We assume, throughout our college educations, that we learn how to work in a team through group projects and constant interaction with our classmates.
But the fact is that most schools don’t teach us the skills we need for truly effective teamwork – at least, not any real collaborative skills beyond the logistics, such as when2meet, Google docs and evaluation surveys.
The most important element of teamwork, after all, is a spiritual one. Teamwork means unity, and it takes skill, patience and persistence to build unity among people. That effort always begins with encouragement. As the Baha’i teachings say:
One must see in every human being only that which is worthy of praise. When this is done, one can be a friend to the whole human race. If, however, we look at people from the standpoint of their faults, then being a friend to them is a formidable task ….
Thus is it incumbent upon us, when we direct our gaze toward other people, to see where they excel, not where they fail. – Abdu’l-Baha, Selections from the Writings of Abdu’l-Baha, p. 169.
Success relies on people learning how to see potential in each other, and genuinely loving each other. It relies on having a common vision and a common purpose, and on developing the ability to have profound, selfless conversations, where decisions can be made in a detached manner, without anyone feeling alienated or underappreciated. These more complex human skills surpass the merely logistical aspects of teamwork.

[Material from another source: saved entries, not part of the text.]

According to SevenNet-0 (machine-learned potential), tetragonal intermetallic Mg2Ni2Sn (space group P4/mbm, no. 127) has a C44 of 36.66 GPa, a ν (Hill average) of 0.389, an isotropic aggregate V_P of 4.522 km s⁻¹, a speed of sound (shear waves, polycrystal) of 1.931 km s⁻¹ and a Debye temperature derived from elastic moduli of 254.9 K.
At the PET-OMAD-S (machine-learned potential) level, tetragonal TiMoC2 (titanium molybdenum carbide) (space group P4/mmm, no. 123) (constrained to the TiZrC2 lattice) shows a C44 of 121.4 GPa, a ν (Hill average) of 0.235, an isotropic aggregate V_P of 7.200 km s⁻¹, a speed of sound (shear waves, polycrystal) of 4.236 km s⁻¹ and a Debye temperature derived from elastic moduli of 620.8 K.
According to SevenNet-l3i5+D3(BJ) (machine-learned potential), rhombohedral Sr2SiCO6 (space group R32, no. 155) has a C44 of 26.20 GPa, a ν (Hill average) of 0.338, an isotropic aggregate V_P of 5.115 km s⁻¹, a speed of sound (shear waves, polycrystal) of 2.530 km s⁻¹ and a Debye temperature derived from elastic moduli of 340.0 K.
According to Stillinger-Weber (force field), trigonal Hg6S5Te (space group P3m1, no. 156) has a C44 of 19.48 GPa, a ν (Hill average) of 0.352, an isotropic aggregate V_P of 3.405 km s⁻¹, a speed of sound (shear waves, polycrystal) of 1.629 km s⁻¹ and a Debye temperature derived from elastic moduli of 183.4 K.
According to PET-OMAD-S (machine-learned potential), trigonal intermetallic Ag9InGaBi (space group P3m1, no. 156) has a C44 of 13.03 GPa.
According to SevenNet-l3i5 (machine-learned potential), tetragonal Nb4NaO5F (space group P4/mmm, no. 123) has a C44 of 24.06 GPa, a ν (Hill average) of 0.330, an isotropic aggregate V_P of 6.349 km s⁻¹, a speed of sound (shear waves, polycrystal) of 3.198 km s⁻¹ and a Debye temperature derived from elastic moduli of 448.9 K.
At the MACE-MPA-0 (machine-learned potential) level, hexagonal Co6HfGe4Si2 (space group P-6m2, no. 187) shows a C44 of 75.24 GPa, a ν (Hill average) of 0.282, an isotropic aggregate V_P of 5.942 km s⁻¹, a speed of sound (shear waves, polycrystal) of 3.272 km s⁻¹ and a Debye temperature derived from elastic moduli of 462.9 K.
At the DFT-PBEsol level, trigonal ordered Hg0.25Cd0.75S0.5Se0.5 (space group P3m1, no. 156) shows a C44 of 13.16 GPa, a ν (Hill average) of 0.371, an isotropic aggregate V_P of 3.614 km s⁻¹, a speed of sound (shear waves, polycrystal) of 1.637 km s⁻¹ and a Debye temperature derived from elastic moduli of 183.9 K.
At the PET-OMat-S (machine-learned potential) level, tetragonal ordered RbIn0.5Ga0.5Se2 (space group I-42m, no. 121) shows a C44 of 6.65 GPa.
According to PET-MAD-S 1.6+D3(BJ) (machine-learned potential), ZrO2 (space group P42/nmc) has a C44 of 33.04 GPa and a ν (Hill average) of 0.314. In the lab, it shows a Poisson's ratio of 0.31 (298 K, partially stabilised with 3 mol% Y2O3).
According to DFT-PBE, Ru (space group Fm-3m) has a C44 of 246.1 GPa, a ν (Hill average) of 0.246, an isotropic aggregate V_P of 6.793 km s⁻¹, a speed of sound (shear waves, polycrystal) of 3.941 km s⁻¹ and a Debye temperature derived from elastic moduli of 540.8 K. As measured, Ru (hcp, P63/mmc) has a Poisson's ratio of 0.25 (298 K, annealed), a longitudinal speed of sound of 6530 m/s (293 K) and a transverse speed of sound of 3740 m/s. As measured, Ru (hexagonal, P63/mmc) has a Debye temperature of 600 K.
According to PET-MAD-S 1.6 (machine-learned potential), Nb5CN4 (space group R-3m) has a C44 of 144.3 GPa, a ν (Hill average) of 0.352, an isotropic aggregate V_P of 6.968 km s⁻¹, a speed of sound (shear waves, polycrystal) of 3.329 km s⁻¹ and a Debye temperature derived from elastic moduli of 501.3 K.
At the vdW-DF2 level, trigonal In2AlSb3 (indium aluminum antimonide) (space group P3m1, no. 156) shows a C44 of 15.45 GPa, a ν (Hill average) of 0.258, a Vickers hardness predicted by an empirical model of 2.634 GPa, an isotropic aggregate V_P of 3.435 km s⁻¹, a speed of sound (shear waves, polycrystal) of 1.962 km s⁻¹ and a Debye temperature derived from elastic moduli of 193.1 K.
According to SevenNet-l3i5 (machine-learned potential), tetragonal ordered Sn0.5Ge0.5O2 (space group P-421m, no. 113) has a C44 of 100.3 GPa, a ν (Hill average) of 0.269, an isotropic aggregate V_P of 7.087 km s⁻¹, a speed of sound (shear waves, polycrystal) of 3.984 km s⁻¹ and a Debye temperature derived from elastic moduli of 590.7 K.
At the GFN1-xTB (tight binding) level, rhombohedral ordered AlP0.5As0.25Sb0.25 (space group R3m, no. 160) shows a C44 of 7.43 GPa, a ν (Hill average) of 0.388, a Vickers hardness predicted by an empirical model of 2.533 GPa, an isotropic aggregate V_P of 5.173 km s⁻¹, a speed of sound (shear waves, polycrystal) of 2.212 km s⁻¹ and a Debye temperature derived from elastic moduli of 264.9 K.
According to rev-vdW-DF2, wurtzite cadmium oxide has a C44 of 16.41 GPa, a ν (Hill average) of 0.424, an isotropic aggregate V_P of 4.298 km s⁻¹, a speed of sound (shear waves, polycrystal) of 1.562 km s⁻¹ and a Debye temperature derived from elastic moduli of 206.7 K. Measurements on CdO (cubic, Fm-3m) find a Debye temperature of 415 K.
At the GFN1-xTB (tight binding) level, hexagonal ordered Si0.5Sn0.5 (space group P-6m2, no. 187) shows a C44 of 19.29 GPa, a ν (Hill average) of 0.348, a Vickers hardness predicted by an empirical model of 3.538 GPa, an isotropic aggregate V_P of 4.745 km s⁻¹, a speed of sound (shear waves, polycrystal) of 2.289 km s⁻¹ and a Debye temperature derived from elastic moduli of 254.5 K.
According to SevenNet-l3i5 (machine-learned potential), rhombohedral Y2Sc2AlN5 (yttrium scandium aluminum nitride) (space group R3m, no. 160) has a C44 of 107.0 GPa, a ν (Hill average) of 0.273, an isotropic aggregate V_P of 7.919 km s⁻¹, a speed of sound (shear waves, polycrystal) of 4.422 km s⁻¹ and a Debye temperature derived from elastic moduli of 635.9 K.
According to PET-OMAD-S+D3(BJ) (machine-learned potential), trigonal zirconium diselenide (space group P-3m1, no. 164) has a C44 of 26.62 GPa and a ν (Hill average) of 0.206.
According to PET-OMat-S (machine-learned potential), Li2Ag4ZnPb (space group R-3m) has a C44 of 12.19 GPa.
At the SevenNet-l3i5 (machine-learned potential) level, tetragonal Ba3TaTi2O9 (barium tantalum titanium oxide) (space group P4/mmm, no. 123) shows a C44 of 89.86 GPa.
At the SevenNet-0 (machine-learned potential) level, hexagonal intermetallic Co2AgTi (space group P-6m2, no. 187) shows a C44 of 39.99 GPa, a ν (Hill average) of 0.382, an isotropic aggregate V_P of 4.797 km s⁻¹, a speed of sound (shear waves, polycrystal) of 2.100 km s⁻¹ and a Debye temperature derived from elastic moduli of 292.9 K.
According to DFT-PBEsol, cubic ordered Sn0.375Si0.625 (space group P-43m, no. 215) has a C44 of 51.87 GPa, a ν (Hill average) of 0.246, a Vickers hardness predicted by an empirical model of 6.315 GPa, an isotropic aggregate V_P of 5.486 km s⁻¹, a speed of sound (shear waves, polycrystal) of 3.185 km s⁻¹ and a Debye temperature derived from elastic moduli of 359.9 K.
At the DFT-PBE level, B2 ruthenium aluminide (space group Pm-3m, no. 221) shows a C44 of 125.9 GPa, a ν (Hill average) of 0.279, an isotropic aggregate V_P of 6.655 km s⁻¹, a speed of sound (shear waves, polycrystal) of 3.687 km s⁻¹ and a Debye temperature derived from elastic moduli of 513.0 K. In the lab, RuAl (Pm-3m) shows a Poisson's ratio of 0.28 (polycrystal, experimental column of Table 8).
At the PET-OMat-S (machine-learned potential) level, hexagonal intermetallic Co4InTl (space group P-6m2, no. 187) shows a C44 of 13.48 GPa.
According to PET-MAD-S 1.6 (machine-learned potential), tetragonal Sr6GeN2S (space group P4/mmm, no. 123) has a C44 of 20.35 GPa.
At the DFT-PBEsol level, lonsdaleite-type tin shows a C44 of 18.53 GPa, a ν (Hill average) of 0.272, a Vickers hardness predicted by an empirical model of 3.432 GPa, an isotropic aggregate V_P of 3.583 km s⁻¹, a speed of sound (shear waves, polycrystal) of 2.004 km s⁻¹ and a Debye temperature derived from elastic moduli of 203.4 K. Measurements on Sn (I41/amd) find a Poisson's ratio of 0.33 (293 K, annealed), a longitudinal speed of sound of 3320 m/s (298 K, rolled) and a transverse speed of sound of 1670 m/s (298 K, rolled). Measurements on Sn (bct, I41/amd) find a Vickers hardness of 5 kgf/mm², or 0.049 GPa (annealed). Measurements on Sn (phase not stated) find a Debye temperature of 195 K (0 K, calorimetric, low-temperature limit).
According to PET-MAD-S 1.6 (machine-learned potential), HfLiGe (space group I4/mmm) has a C44 of 54.15 GPa, a ν (Hill average) of 0.203, an isotropic aggregate V_P of 4.426 km s⁻¹, a speed of sound (shear waves, polycrystal) of 2.701 km s⁻¹ and a Debye temperature derived from elastic moduli of 343.7 K.
According to DFT (LDA), rhombohedral indium sulfide (space group R-3m, no. 166) has a C44 of 19.28 GPa and a ν (Hill average) of 0.262.
According to PET-OMat-S (machine-learned potential), Cs2LiBiI6 (space group P4/mmm) has a C44 of 1.93 GPa.
At the MACE-MPA-0 (machine-learned potential) level, ZrWTe8 (space group P422) shows a C44 of 21.51 GPa.
At the PET-OMat-S (machine-learned potential) level, Sn2Ge5C (space group P3m1) shows a C44 of 29.65 GPa.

In any endeavor to create change, I find it helpful to remember this Baha’i quote, especially in the moments when group dynamics become difficult, or it seems easier to do something myself without taking the time to empower others:
Those who work singly are as drops, but, when united, they will become a vast river carrying the cleansing water of life into the barren desert places of the world. Before the power of its rushing flood, neither misery, nor sorrow, nor any grief will be able to stand. Be united! It is rather dangerous to be an isolated drop. It might be spilled or blown away. – Abdu’l-Baha, quoted by Lady Blomfield in The Chosen Highway, p. 171.
As a student, I try to heighten my awareness of the spiritual implications of the language I use and the attitudes I bring to a group dynamic, attempting to hone my capacity to see people’s strengths and encourage them to shine. We can all recognize that the most knowledgeable and experienced person may not always be the most educated or eloquent person in the room.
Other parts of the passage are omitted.